In Japanese popular culture, there are plenty of strong female leading characters. However, ambitious heroines usually appear and gain acceptance in works targeted toward female readers or viewers. These women generally have sympathetic reasons that justify their ambitions. Raw ambition is not much seen, accepted, or perhaps even allowed in the case of women in reality or fiction.
In this presentation, I will examine how ambitions are characterized in the works of the manga author, Anno Moyoco, whose works appear in magazines targeted for male readership. I will discuss how their depictions reflected the author’s contemporary society, and explore what it means to be ambitious. I will analyze the texts, their production, and readership in relation to the history of depicting ambitious women in Japan. I will also account for the appeal and meaning of these ambitious women for readers and viewers, both male and female.

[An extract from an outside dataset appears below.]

{"compound": "CO adsorbed on Mo(110) precovered with 10.7 CO per nm²", "system": "1.12 nm² cell", "method": "r2SCAN+rVV10//rev-vdW-DF2", "remark": "the same calculation in rev-vdW-DF2 missed its lab check on clean surfaces", "chemisorption or physisorption energy (negative if bound) [eV]": -1.12, "weakening of adsorption relative to the clean surface (positive if weaker) [eV]": 1.04}
{"compound": "amorphous InGaZnO4 (a-InGaZnO4)", "system": "O atom (bonded to 1 In and 2 Ga; 3.01 Å from the defect) at an O vacancy (charge +2; the missing O was bonded to 3 In and 1 Ga; nearest metals In at 2.2 Å, Ga at 2.2 Å, In at 2.4 Å, In at 2.9 Å and Zn at 3.5 Å)", "method": "LAK on r2SCAN geometries", "remark": "such values missed their lab check; a learned potential made the glass", "¹⁷O NMR quadrupolar coupling parameter C_Q [MHz]": 4.81}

Dr. Yasuko Akiyama, Lecturer
About the presenter:
Yasuko Akiyama, Ph.D. teaches Japanese at EALC in Indiana University Bloomington, and served as an instructor and coordinator in the summer program at JCMS in the distant past. Her research focuses are language and culture learning in the classroom and Japanese popular culture. Her most recent presentations include “Gendered superheroes?: The women warriors in Claymore and All You Need is Kill,” “Japan’s Aegean”: Using the image of the Mediterranean to promote a Japanese rural sea town, and “Students with disabilities in college Japanese class.